This article was originally published on The Epoch Times.
On March 9, the Biden administration may have felt that it dodged a bullet when conservative Yoon Suk-yeol was elected president of the Republic of Korea (ROK, aka South Korea) for a five-year term.
Unlike his defeated leftist opponent and the previous Moon Jae-in administration, Yoon strongly supports the ROK-U.S. alliance. Its military component favors a tough stance toward North Korea, is suspicious of China, and is even willing to get relations with Japan back on track.
Now American and South Korean alliance managers can get to work rebuilding defenses—and doing what’s necessary to handle North Korea while keeping an eye on China’s steadily expanding military might.
Focusing on defense is important—and essential. But the Americans should also pay close attention to the South Korean economy. This will do as much to bolster the alliance as anything on the defense front.
You see, Yoon and the conservatives (by definition “pro-American”) won by a razor-thin margin–about 250,000 votes out of 34 million votes cast. And while foreign affairs and North Korea are not unimportant to many voters, it’s the economy that matters most for a majority. Former Moon’s leftist administration’s failure to deliver on the economy—jobs and housing in particular—over the last five years is most likely what sunk the leftist candidate two weeks ago.
So helping Yoon improve South Korea’s economy—and getting credit for it—is in Washington’s self-interest, if not an urgent strategic imperative.
Recent history explains why Team Biden should act soon if U.S. and South Korean defenses are to be strengthened, a less accommodating stance toward China and North Korea is to be taken, and ROK-Japan ties to be improved.
In 2017, the United States deployed a THAAD anti-missile defense system in South Korea. The Chinese complained—and also did something about it.
Beijing put fierce economic pressure on South Korea generally and on the vast Lotte Group’s operations inside China specifically. Lotte had provided the land for basing THAAD batteries in ROK. The pressure was such that Lotte ultimately shuttered its China operations. Other strong-arm tactics included restricting Chinese tourism to South Korea and blocking online trade in South Korean goods. The South Korean economy—and citizenry—took a massive hit.
Reeling from the Chinese economic assault, then-President Moon (who was already at best ambivalent toward the United States) offered up the “three nos” to Beijing: 1) no additional THAAD deployments; 2) no participation in an integrated U.S. missile defense network; 3) no trilateral alliance with the United States and Japan.
That’s quite a strategic knock-on effect from mere economic pressure. It also energized opposition voices in South Korea, allowing them to claim the U.S. relationship wasn’t worth the economic or security “costs” of offending China. The alliance with the United States was at least shaken.

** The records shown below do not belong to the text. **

Relaxed structures: ScRh

In ScRh, a fraction x of the Rh atoms was replaced by Au. Every composition used one cell of 6 atoms with 3 of these sites, and the atoms and the lattice relaxed.

ScRh (R-3m), relaxed in PBEsol (VASP):
{"group": "R-3m", "cell": {"a": 4.506, "c": 5.526}, "sites": [["Rh", "3a", 0, 0, 0], ["Sc", "3b", 0, 0, 0.5]]}

ScRh (R-3m), relaxed in rSCAN (VASP):
{"group": "R-3m", "cell": {"a": 4.541, "c": 5.573}, "sites": [["Rh", "3a", 0, 0, 0], ["Sc", "3b", 0, 0, 0.5]]}

Sc3Rh2Au (P-3m1), relaxed in rSCAN (VASP):
{"group": "P-3m1", "cell": {"a": 4.623, "c": 5.7}, "sites": [["Au", "1a", 0, 0, 0], ["Rh", "2d", "1/3", "2/3", 0.662], ["Sc", "1b", 0, 0, 0.5], ["Sc", "2d", "1/3", "2/3", 0.1793]]}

Making things even worse, when Beijing clamped down economically on South Korea, the Trump administration did not take advantage of the opportunity and step in and back up Seoul. Instead, South Korea was left to suffer and fend for itself.
Learning from that and being aware of the closeness of the vote, it should be easy for the Biden people to figure out what to do with South Korea. Here is a specific example, an idea for a more comprehensive approach and a way to fight back.
Specific Example: Steeling the Economic Relationship
The United States needs to remind the South Koreans why they like (or liked) us, the benefits of being connected to America, and that China is not where their economic futures lie. Or at least they shouldn’t want it to be, if only because Beijing has now shown it is willing to damage their economy to extract supplication. This time it was THAAD, no saying what it would be next time.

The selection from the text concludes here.